The Eightfold Path picks out Right Thought, Right Speech, and Right Action as the foci for ethical practice. This is wise.
I’d like to begin with where we are, however. We engage in wrong, unwholesome, negative thought patterns; and we react, in wrong speech and in wrong action, out of these unwholesome thought patterns.
In lieu of appealing to basic ethical precepts (however helpful these may be), might each of us try to identify the particular ways in which a specific unwholesome thought, speech, and action arise? If we could do that, then we’d be in a position to formulate ethical maxims that could be skillfully applied to the specific situation–just where we need them most.

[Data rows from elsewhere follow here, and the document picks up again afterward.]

Computed values

BiCuF₈ (P-1) by HSE06+D3 -> formation energy -1.63 eV per atom
Cu₃PSe₄ (P-43m) by r2SCAN+rVV10 -> shear modulus 26 GPa, Young's modulus 70 GPa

revPBE run on (0001) Cu2Al3 surface (space group P-3m1, trigonal), d_slab = 15.2 Å finished: electronic density of states near the Fermi level (within about 0.2 eV) = 0.332 states/eV per atom
PBE run on TiSiO4 (space group Cmmm), (100) surface, 9.5 Å film finished: surface energy = 0.70 J/m^2
PBEsol run on (1 1 0) rock-salt InN surface (space group Fm-3m, cubic), d_slab = 16.5 Å finished: electronic density of states near the Fermi level (within about 0.2 eV) = 0.111 states/eV per atom
MACE-MPA-0 (machine-learned potential) run on HfTa7C5 (space group R3m, rhombohedral) finished: GH = 101.6 GPa, Young's modulus (Voigt–Reuss–Hill average) = 269.4 GPa, frequency of the highest optical mode at Γ in the computed cell = 665.3 cm^-1, enthalpy of mixing ΔH_mix from the R-3m end members Hf8C5 and Ta8C5 = -4.602 meV/atom
PBE run on wurtzite GaP (space group P6_3mc, hexagonal), neutral gallium vacancy, 36-atom simulation cell, Ga-rich chemical potentials (remark: doubtful) finished: E_f = 4.12 eV
PBE+D3 run on epsilon-Ag3Sn (space group Pmmn), (100) surface, 7.3 Å film finished: electronic density of states near the Fermi level (within about 0.2 eV) = 0.319 states/eV per atom
revPBE+D3(BJ) run on ordered AlAs0.25P0.75 (space group P-43m, cubic) finished: calculated Vickers hardness (empirical relation) = 6.865 GPa, longitudinal sound velocity vl (polycrystalline) = 7.296 km/s, polycrystalline transverse sound velocity = 4.033 km/s, Debye temperature from elastic wave velocities = 489.0 K
r²SCAN run on (1 1 1) L12 Fe3Ga surface, d_slab = 6.3 Å finished: magnetization M = 1.97 μ_B/atom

First-principles data

* added oxygen atom in amorphous TiSi, mean over cells, most stable site half filled in equilibrium with ideal triplet O2 gas: PBEsol on rescaled r2SCAN geometries (remark: not checked against measurements; a site's energy may be too low, if the glass itself settled; a most stable site has a host atom moved to another place, and a lower one may have been missed; a learned potential made the glass) gas pressure at 25 °C as log₁₀(p/bar) -123.1, gas pressure at 100 °C as log₁₀(p/bar) -96.5, gas pressure at 400 °C as log₁₀(p/bar) -49.3
* gaseous AsOBr2, name: dibromooxoarsenic: ωB97M-V//ωB97X-D3(BJ) (remark: not checked against measurements) AIE (cation rearranges) 8.90 eV, electron affinity at the fixed neutral geometry 3.66 eV, EA_adiab 4.23 eV, vertical detachment energy of the anion 4.55 eV
* wz-ZnO:Na,B with 4.17% Na and 4.17% B as percentages of all cation sites, stress-free, one quasi-random Zn44Na2B2O48 cell: r2SCAN (remark: not checked against measurements) ε_⊥^S (static, E ⊥ c) 9.15, ε_∥(0) for E ∥ c at fixed strain 9.63
* a shorted capacitor of wurtzite AlN (0001) between Pt(110) electrodes, 8 cation planes thick, fcc Pt strained to fit the film, abrupt single-domain model, at the interface that the polarization points away from: r2SCAN+rVV10 (remark: not checked against measurements; an electrode reconstructed) number of contacts per unit area between film N and electrode Pt atoms 12.0 per nm², d_min(N_film–Pt_electrode) 2.05 angstrom, mean separation of film N and electrode Pt atoms in contact across the interface 2.14 angstrom, number of contacts per unit area between film Al and electrode Pt atoms 12.0 per nm², d_min(Al_film–Pt_electrode) 2.58 angstrom, mean separation of film Al and electrode Pt atoms in contact across the interface 2.87 angstrom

First-principles data

Calculations on Ta3As2P in Cmcm with GGA-PBEsol yield a mean nearest-neighbour (NN) distance of phosphorus for a coordination number of 6 of 2.537 angstrom.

It would be good, then, to begin by identifying one’s samskaras, or false identities. If John, out of pride, believes, “I am the knower,” then unwholesome thoughts will show up (“She doesn’t know what she’s talking about–the fool”) as will wrong speech (“It seems to me that quantum mechanics says otherwise”) and wrong action (the agent in question refuses to do X or Y on the grounds that both are ‘beneath him’).
The key ethical maxims, in this case, would be:
- Be humble: let go of pride and thus of separation.
- Be charitable: give a lot of slack to others as they express their views, etc.
- Be open: let go of “yes this” and “no that” (Zhuangzi).
Understood thus, ethical practice is a way of purification and thus a way also of attuning oneself to Awareness.